Run the following command with an example CSV file. The file contains an example description of a language on Wikidata. This file uses comma as a delimiter to separate the values.
$ ./shexstatements.sh examples/language.csv
There are five columns in the CSV file. Column 1 is used for specifying the node name, 2 for specifying the property value, 3 for possible values, 4 for cardinality (+,*) and column 5 for comments. Comments start with #. Columns 1, 2, 3 are mandatory.

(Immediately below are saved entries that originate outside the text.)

Simulation summary

DFT-PBE predicts that As1 Ga3 In2 P4 in Imm2 (-0.8% isotropic strain within the (010) plane) has a hole effective mass (harmonic mean over directions) of 0.134 mₑ, an E_strain of 1.438 meV atom⁻¹ and a direction-averaged in-plane stress σip (positive for tension) of -1.155 GPa.

PET-OMat-S (machine-learned potential) gives N7 Sc4 Y3 in Cm an enthalpy of formation of -1.8 eV/atom.

HSEsol predicts that InGaPAs in P3m1 has a calculated direct band gap of 1.051 eV.

DFT-PBE predicts that B1 CrN (remark: not the ground state) has a stiffness matrix element C12 of 119.5 GPa, a stiffness matrix element C44 of 88.92 GPa, a maximum local spin moment of 2.168 μ_B, a Poisson's ratio (Hill) of 0.285, a longitudinal sound speed in the polycrystalline material of 7.394 km s⁻¹ and a polycrystalline transverse sound velocity of 4.056 km s⁻¹. When it is measured, the ordered moment is 2.4 μB (for Cr, in the orthorhombic phase below the Néel point, by neutron diffraction). When CrN (Fm-3m) is measured, the Poisson's ratio is 0.22 (film).

MACE-MPA-0 (machine-learned potential) predicts that Al1 Cu2 O4 Sc1 in P3̄m1 has a stiffness matrix element C44 of 25.58 GPa, a Poisson's ratio (Hill) of 0.337, a longitudinal sound speed in the polycrystalline material of 6.587 km s⁻¹, a polycrystalline transverse sound velocity of 3.263 km s⁻¹ and a Debye temperature derived from elastic moduli of 479.6 K.

DFT-PBE predicts that Co1 F6 Fe1 Na2 in C2/m has an average volume per atom of 12 Å³/atom.

DFT-PBE gives Cu1 Ga1 Mn1 Pt1 in F4̄3m a magnetic moment per atom of 1.0 Bohr magnetons per atom.

DFT-PBEsol predicts that Ca1 Ga1 O4 Y1 in I4mm (at the lattice parameters of CaYAlO₄) has a calculated band gap Eg of 3.7 eV.

PET-OMAD-S (machine-learned potential) predicts that tetragonal ZrOS in P4/nmm (-1% uniaxial strain along [110]) has a softest optical mode frequency at q = 0 (negative if unstable) of 162.1 cm^-1.

PBE+D3(BJ) gives Bi1 Sb1 Se1 Te2 in Pm a shortest center-to-vertex distance in the Te coordination polyhedron of 2.961 Å and a longest Te–X distance (X = first-shell neighbor) of 3.146 Å.

DFT-r2SCAN predicts that moissanite-6H (SiC) (remark: doubtful: it includes the strain energy of another functional's geometry) has an enthalpy of formation of -0.4 eV/atom. In experiments on it, the formation enthalpy is -65.2 kJ/mol (6H, 298 K).

HSEsol gives Al2 Bi1 Se4 in P4/nnc a calculated band gap Eg of 2.9 eV.

MACE-MPA-0 (machine-learned potential) gives Ba3 O9 Ta1 Zr2 in P4/mmm a G_Hill of 83.93 GPa, a Young's modulus E in the Hill approximation of 212.7 GPa, a stiffness matrix element C11 of 289.9 GPa, a stiffness matrix element C12 of 86.02 GPa, a stiffness matrix element C13 of 82.99 GPa and a stiffness matrix element C33 of 287.4 GPa.

PBE+D3(BJ) gives Al1 B2 Ga3 N6 in P6̄m2 an average volume per atom of 14 Å³/atom.

DFT-PBEsol predicts that Ba1 S3 Zr1 in P6₃/mmc (remark: doubtful: the cell is unstable against strain in DFT) has a stiffness matrix element C11 of 83.66 GPa, a stiffness matrix element C12 of 34.04 GPa, a stiffness matrix element C13 of 13.50 GPa, a stiffness matrix element C33 of 119.6 GPa and a stiffness matrix element C44 of -12.92 GPa.

LAK gives K2NiF4-type Ba₂RuO₄ (+2% [100] uniaxial strain) a density of states within about 0.2 eV of the Fermi energy of 0.552 states/eV per atom.

DFT-PBEsol gives Ag2InScO4 in P-3m1 a calculated band gap Eg of 0.8 eV.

Column 3 can be a special value like . (period to say ‘any’ value). Columns 3,4 and 5 are empty for prefixes.
- Cardinality can be any one of the following values
- * : zero or more values
- + : one or more values
- m : m number of values
- m,n : any number of values between m and n (including m and n).
CSV file can use delimiters like ;. Take for example, the following command works with a file using semi-colon as a delimiter.
$ ./shexstatements.sh examples/languagedelimsemicolon.csv --delim ";"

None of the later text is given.